- [DOCUMENT EXTRACT]
══════

Tuesday, June 4, 2013

You're Doing It Wrong: CGI Feathered Dinosaurs

Promotional still from When Dinosaur Roamed America,
Discovery Channel 2001
CGI dinosaurs have come a long way since Jurassic Park. Unfortunately, due to the discovery that these animals were far more bird-like than reptile-like, that direction is straight down a seemingly bottomless pit. For many CGI artists and animators, the key concept that is presenting a very steep learning curve is the idea that these animals need to be restored as feathered dinosaurs, not "dinosaurs with feathers." It looks like many people modeling feathered dinosaurs start out by rendering a featherless dinosaur and then using various modeling or rendering tricks to add the feathers. As you'll see below, this never, ever works.

A few things came together to inspire this post, and I want to emphasize up front that I'm not here to slam any of the artists involved, but rather to point out common errors or technique problems that are so common it's fair to describe them as systemic in modern paleoart, at least when it comes to 3D computer-generated models.

The first and most immediate were comments on this otherwise very nice looking CGI Dromaeosaurus model made by Matthew E. Dempsey and posted at DeviantArt. The first comment on the piece noted that the feathers should probably be longer. That's probably right. We know that basal paravians generally had pretty long body feathers, and there isn't much reason to suspect they were proportionately much shorter in larger individuals. Modern flightless birds may reduce the complexity of their plumage, but not generally the volume or length. You'll never, for example, see a bird with a short-cropped, cat-like pelt. This may be because the beneficial effects of feathers, such as nest brooding, insulation from heat and cold, and occasionally waterproofing, require a decent length beyond the skin and a good degree of overlap not possible if the body feathers are very short.

Matthew Dempsey (aka Sketchy-raptor) pointed out the biggest hurdle to making CGI maniraptor models this way: he wanted the feathers to be longer, but due to the way hair is rendered in CG programs (feather rendering is extremely complex and usually limited to specialized big-budget films like Up), adding long feathers to the CG "naked" raptor base resulted in absurd-looking sticky-out plumage that made it look as though the animal were being electrocuted. The compromise was to reduce the body plumage to essentially a glorified texture map, which makes the end result look like a dinosaur with feathers tacked on, rather than a feathered dinosaur.

Similar problems occur even in coordinated attempts to earnestly create believable and accurate feathered maniraptors. There is currently an Indiegogo movie project called Dino Hunt in production. The intent of this project is to create a realistic short film featuring dromaeosaurs hunting a ceratopsian, and it's close to reaching its fundraising goal for production. The overall project looks really cool. The web site features interviews with the producers who discuss their desire to see a nature-style dino doc done right, as accurately as possible. From the test footage, it seems to be a silent nature drama along the lines of Phil Tippet's classic Prehistoric Beast. If done right, this could be just the kind of dinosaur doc we've been clamoring for. No narration, no talking heads, no anthropomorphism, just a slice of Mesozoic life.

The producers, while they may have initially underestimated the sticklerism of paleo fans, seem to be game for fixing things in preproduction when called out on inaccuracies. For example, they initially had pronated hands on their dromaeosaurs. Once this was pointed out to them, they not only fixed the mistake, but posted a video about the classic paleoart mantra "clappers, not slappers." (Yes, the "fixed" version still has naked repto-fingers sticking out of the wing for some reason. Wings are modified hands, not things that stick off the hand. But it's getting closer!).

══════

Use the blog post on CGI feathered dinosaurs to answer these short questions.
1. On what site was Matthew E. Dempsey's Dromaeosaurus model posted?
2. Which film is named as an example of the big-budget productions that use feather rendering?
3. What kind of animal do the dromaeosaurs hunt in the Dino Hunt project?

- [RECORD EXTRACTS]
══════

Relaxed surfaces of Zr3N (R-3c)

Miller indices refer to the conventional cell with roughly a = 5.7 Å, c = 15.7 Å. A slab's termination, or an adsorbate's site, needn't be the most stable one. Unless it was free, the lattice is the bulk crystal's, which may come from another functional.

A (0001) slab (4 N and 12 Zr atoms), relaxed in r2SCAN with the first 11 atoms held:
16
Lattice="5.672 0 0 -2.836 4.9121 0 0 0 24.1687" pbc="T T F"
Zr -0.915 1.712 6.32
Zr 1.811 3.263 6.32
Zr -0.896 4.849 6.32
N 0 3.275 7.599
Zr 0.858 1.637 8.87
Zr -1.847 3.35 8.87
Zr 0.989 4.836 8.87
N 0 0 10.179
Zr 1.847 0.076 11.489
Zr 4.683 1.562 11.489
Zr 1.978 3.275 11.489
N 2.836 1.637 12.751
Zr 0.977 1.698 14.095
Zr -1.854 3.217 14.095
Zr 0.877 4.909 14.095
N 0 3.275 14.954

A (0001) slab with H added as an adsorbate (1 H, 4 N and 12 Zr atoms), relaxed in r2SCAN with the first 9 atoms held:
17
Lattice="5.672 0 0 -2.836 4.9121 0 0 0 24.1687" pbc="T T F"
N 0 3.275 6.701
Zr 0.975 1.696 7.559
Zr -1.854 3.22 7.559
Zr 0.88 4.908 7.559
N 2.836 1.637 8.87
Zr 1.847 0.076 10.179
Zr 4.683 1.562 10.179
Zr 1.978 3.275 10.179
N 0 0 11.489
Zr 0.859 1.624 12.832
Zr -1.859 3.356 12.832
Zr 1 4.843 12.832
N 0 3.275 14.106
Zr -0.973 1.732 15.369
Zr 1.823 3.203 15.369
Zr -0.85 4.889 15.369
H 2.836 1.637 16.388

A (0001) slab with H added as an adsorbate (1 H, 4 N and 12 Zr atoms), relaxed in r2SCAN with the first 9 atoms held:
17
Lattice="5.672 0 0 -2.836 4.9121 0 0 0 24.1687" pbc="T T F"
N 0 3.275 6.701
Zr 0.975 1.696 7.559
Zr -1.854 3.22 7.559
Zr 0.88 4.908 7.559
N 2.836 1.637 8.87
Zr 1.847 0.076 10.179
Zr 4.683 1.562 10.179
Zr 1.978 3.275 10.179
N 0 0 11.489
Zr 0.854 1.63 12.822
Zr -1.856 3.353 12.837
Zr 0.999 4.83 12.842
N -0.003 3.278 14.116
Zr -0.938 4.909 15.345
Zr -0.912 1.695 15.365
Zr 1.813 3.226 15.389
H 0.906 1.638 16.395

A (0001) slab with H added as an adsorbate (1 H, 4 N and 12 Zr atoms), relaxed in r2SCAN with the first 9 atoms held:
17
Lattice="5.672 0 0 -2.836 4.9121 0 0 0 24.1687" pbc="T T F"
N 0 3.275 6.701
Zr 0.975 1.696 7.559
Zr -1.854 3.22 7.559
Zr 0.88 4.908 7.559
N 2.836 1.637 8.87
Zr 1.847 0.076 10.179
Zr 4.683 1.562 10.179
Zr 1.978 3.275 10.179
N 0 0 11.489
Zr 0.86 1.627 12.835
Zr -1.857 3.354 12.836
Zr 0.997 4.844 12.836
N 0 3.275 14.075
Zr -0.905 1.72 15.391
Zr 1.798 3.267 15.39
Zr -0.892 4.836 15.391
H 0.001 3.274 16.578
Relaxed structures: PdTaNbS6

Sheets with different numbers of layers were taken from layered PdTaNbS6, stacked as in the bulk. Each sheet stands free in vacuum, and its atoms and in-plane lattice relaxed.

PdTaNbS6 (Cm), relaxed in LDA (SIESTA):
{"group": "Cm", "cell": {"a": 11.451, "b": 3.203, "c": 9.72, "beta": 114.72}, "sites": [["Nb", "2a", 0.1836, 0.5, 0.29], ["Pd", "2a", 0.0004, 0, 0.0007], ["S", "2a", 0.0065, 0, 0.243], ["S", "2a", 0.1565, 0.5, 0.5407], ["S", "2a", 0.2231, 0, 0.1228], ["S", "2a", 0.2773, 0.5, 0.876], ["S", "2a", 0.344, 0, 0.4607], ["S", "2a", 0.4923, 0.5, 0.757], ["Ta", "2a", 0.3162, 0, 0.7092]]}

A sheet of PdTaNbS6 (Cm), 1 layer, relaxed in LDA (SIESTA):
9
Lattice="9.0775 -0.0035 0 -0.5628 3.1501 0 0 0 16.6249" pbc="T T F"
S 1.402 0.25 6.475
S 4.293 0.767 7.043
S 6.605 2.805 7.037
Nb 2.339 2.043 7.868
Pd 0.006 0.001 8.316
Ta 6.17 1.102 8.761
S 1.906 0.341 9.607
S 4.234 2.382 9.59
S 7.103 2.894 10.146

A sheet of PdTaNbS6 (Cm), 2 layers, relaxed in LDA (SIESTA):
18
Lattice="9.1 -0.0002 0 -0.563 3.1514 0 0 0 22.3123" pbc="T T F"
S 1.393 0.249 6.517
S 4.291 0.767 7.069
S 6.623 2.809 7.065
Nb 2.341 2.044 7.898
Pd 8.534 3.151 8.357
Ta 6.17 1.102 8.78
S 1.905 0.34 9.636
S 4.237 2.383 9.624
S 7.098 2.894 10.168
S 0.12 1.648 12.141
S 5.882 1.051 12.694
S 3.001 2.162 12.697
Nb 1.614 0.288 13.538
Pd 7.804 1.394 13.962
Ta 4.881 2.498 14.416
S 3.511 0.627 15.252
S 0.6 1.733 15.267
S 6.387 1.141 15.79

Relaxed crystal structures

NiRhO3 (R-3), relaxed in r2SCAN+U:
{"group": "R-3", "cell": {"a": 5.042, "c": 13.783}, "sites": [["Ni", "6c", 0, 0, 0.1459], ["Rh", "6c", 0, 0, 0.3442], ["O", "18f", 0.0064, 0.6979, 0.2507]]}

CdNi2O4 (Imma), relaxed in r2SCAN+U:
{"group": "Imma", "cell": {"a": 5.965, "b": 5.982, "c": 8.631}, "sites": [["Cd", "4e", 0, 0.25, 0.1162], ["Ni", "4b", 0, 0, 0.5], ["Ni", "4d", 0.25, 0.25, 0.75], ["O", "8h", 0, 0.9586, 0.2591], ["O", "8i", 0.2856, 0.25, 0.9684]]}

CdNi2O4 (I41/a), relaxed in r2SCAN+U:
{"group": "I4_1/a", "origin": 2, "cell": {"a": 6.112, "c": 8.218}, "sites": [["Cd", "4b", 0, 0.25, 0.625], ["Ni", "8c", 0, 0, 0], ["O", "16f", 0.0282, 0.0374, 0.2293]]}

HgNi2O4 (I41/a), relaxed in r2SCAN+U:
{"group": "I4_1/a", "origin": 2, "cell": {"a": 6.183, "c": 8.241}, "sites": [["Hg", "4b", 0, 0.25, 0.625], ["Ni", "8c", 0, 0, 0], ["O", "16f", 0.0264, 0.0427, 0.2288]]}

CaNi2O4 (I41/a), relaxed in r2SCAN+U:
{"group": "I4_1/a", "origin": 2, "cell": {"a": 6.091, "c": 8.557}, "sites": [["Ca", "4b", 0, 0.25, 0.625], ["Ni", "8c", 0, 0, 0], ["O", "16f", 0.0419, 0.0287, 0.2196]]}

══════

- [SOLUTION FOR THIS TASK]
1. DeviantArt
2. Up
3. A ceratopsian